[Document section]:
·····

This application is a U.S. National Phase Application under 35 U.S.C. 371 of International Application No. PCT/US2019/067638, filed on Dec. 19, 2019, which claims priority to Japanese Patent Application No. 2018-236996, filed on Dec. 19, 2018. The entire disclosures of the above applications are expressly incorporated by reference herein.
The present invention relates to a vibration conversion apparatus that converts a longitudinal vibration to a torsional vibration.
Application techniques using strong ultrasonic waves are widely accepted in an industry such as welding, cleaning, and pulverizing. One of the techniques is ultrasonic welding technology. From the point of view of the welding device, the objects to be welded can be broadly classified into plastics and metals.
Further, from the point of view of the vibration mode, the vibration can be broadly classified into a longitudinal vibration, a transverse vibration, and a torsional vibration. As used herein, the longitudinal vibration is a designation that the pressurizing direction is the same as the vibration direction, and the transverse vibration is a designation that the pressurizing direction is orthogonal to the vibration direction. The same converter serving as the vibration source can be adopted for both the longitudinal vibration and the transverse vibration, and in general, the transverse vibration is applied to metal welding.
Meanwhile, the torsional vibration is a designation that the vibration direction follows an arc about a predetermined axis. The method of generating a torsional vibration is classified into a first mode in which a torsional vibration is generated directly by a torsional converter, and a second mode in which a torsional vibration is generated from a longitudinal vibration converter. However, the first mode using the torsional converter has a tendency that a high output power cannot be obtained. Meanwhile, as the second mode, there is a configuration disclosed in European Patent Application No. EP 0962261 A, Specification.

·····

[Work to be completed]: According to the text on the vibration conversion apparatus, what kind of welding is the transverse vibration generally applied to?

[Dataset]:
·····

| compound | symmetry | case | method | remark | result |
|---|---|---|---|---|---|
| Cl adsorbed on clean AlN(10-10), coverage 6.5 nm⁻² | - | reaction Cl(g) → Cl(surface), 0.93 nm² surface cell | r²SCAN+rVV10 | not checked against measurements; a rebuilt layer, which a real surface needn't reach | mean reaction energy (from zero up to this coverage) -3.66 eV |
| O vacancy with added 2 F near the interface of amorphous Al2O3 on β-Ga2O3(-201) | - | a-Al2O3 side of interface 1, d = 1.1 Å | HISS | one site in one model; shallow levels aren't counted | stable charge across the gap of β-Ga2O3 0.00 e |
| cubic Y2O3 | No. 206 | W substituting for Y (WY), at the 8a Wyckoff position with 6 O nearest neighbours, average distance 2.28 Å | DD-RSH-CAM | - | zero phonon line (hole capture at charge +2) 3.58 eV; relaxation energy (hole capture at charge +2) 1.25 eV; mean phonon energy (hole capture at charge +2) 77 meV; lower bound on the Huang Rhys factor (hole capture at charge +2) 16.2; classical barrier to nonradiative capture (hole capture at charge +2) 1.07 eV; emission peak if radiative (hole capture at charge +2) 2.32 eV |
| reaction RhCp(CO)2(g) + AlI3(g) + 1/2 H2(g) → RhAl(s) + CpH(g) + 2 CO(g) + 3/2 I2(g) | - | - | ωB97M-V with measured sublimation enthalpies and rev-vdW-DF2's formation energy of the solid | this method missed its lab check | reaction enthalpy at 298 K 1.21 eV |
| 2-atom Rh cluster on the TiN(111) surface terminated with a monolayer of O substituting for the next N layer | - | most stable horizontal arrangement | r²SCAN+rVV10 | an idealized termination | shortest Rh-Rh distance within the cluster 2.56 Å; shortest distance to a surface O atom 2.07 Å; net Bader charge on the cluster 0.93 e; net Hirshfeld spin moment on the cluster 2.8 μB; adhesion energy against the free cluster frozen in this shape (positive if bound) 2.96 eV |
| the gas-phase dissociative ionization e⁻ + Zr(SiH3)(OMe)3 → Zr(OMe)3 + SiH3⁺ + 2 e⁻ | - | - | PBE0-D3(BJ)//ωB97X-D3(BJ) | not checked against measurements | thermochemical threshold energy at 0 K 10.83 eV |
| alpha-quartz SiO2 | No. 154 | Fe interstitial (Fe_i), minimum-energy configuration at every charge state | DFT (r2SCAN) | not checked against measurements | relaxation volume (charge +2, Fermi level at the valence band top) 5.0 Å³; relaxation volume (charge +2, Fermi level at the conduction band bottom) 34.8 Å³ |
| otherwise H-terminated Si(001)-(2×1) with nonrebonded SB steps | - | reaction SiH2(g) → SiH2* (addition to dangling bonds; the Si atom bridges the two sites) at two neighbouring atoms of a step's edge (bare Si and bare Si), 4.73 nm² surface cell | r²SCAN+rVV10 | a structure isn't fully relaxed; its electronic state is in doubt; one of the step's bonds has already formed | zero-point correction to the adsorption energy before reaction 0.14 eV |
| Si-Ge hydrolysis aided by F⁻ (aqueous, SiGe modeled as the cluster SiH2(GeH3)-GeH3) | - | 3 extra explicit H2O, [etchant] = 1 M, direct route, no adduct | ωB97M-V/C-PCM//B3LYP-D4 | this method missed its lab check | Gibbs energy of the reactant complex relative to the separated reactants (25 °C) 40.9 kJ/mol; Gibbs energy of the intermediate relative to the separated reactants (with the bond broken and a new group on the center, 25 °C) 62.8 kJ/mol; Gibbs energy of the second transition state relative to the separated reactants (H transfer, 25 °C) 80.4 kJ/mol; Gibbs energy of the product complex relative to the separated reactants (25 °C) -24.0 kJ/mol |
| cubic Ta | No. 229 | under [111] uniaxial compressive stress | RPBE | past the first instability in r2SCAN | true compressive stress (at 10% compressive strain) 22.9 GPa; true compressive stress (at 12% compressive strain) 32.6 GPa; true compressive stress (at 14% compressive strain) 45.3 GPa; true compressive stress (at 16% compressive strain) 61.1 GPa; true compressive stress (at 18% compressive strain) 80.2 GPa; true compressive stress (at 20% compressive strain) 103.9 GPa |
| the aqueous cleavage of the Si-O bond of Si(OH)3-OSi(OH)F2 (a cluster model of SiO2) by water (helped by H3PO4) | - | 3 further explicit waters, etchant at 1 mol/L, associative path | ωB97M-V/SMD//B3LYP-D4 | this method missed its lab check | Gibbs energy barrier at 25 °C (largest rise from the reactants or any minimum reached first) 76.1 kJ/mol; log10 of the Eyring rate per bond in s⁻¹ (25 °C, 1 mol/L of etchant) -0.5; log10 of the second-order Eyring rate constant per bond in L mol⁻¹ s⁻¹ (25 °C, dilute limit) -0.3 |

·····

[Task result]: Metal welding.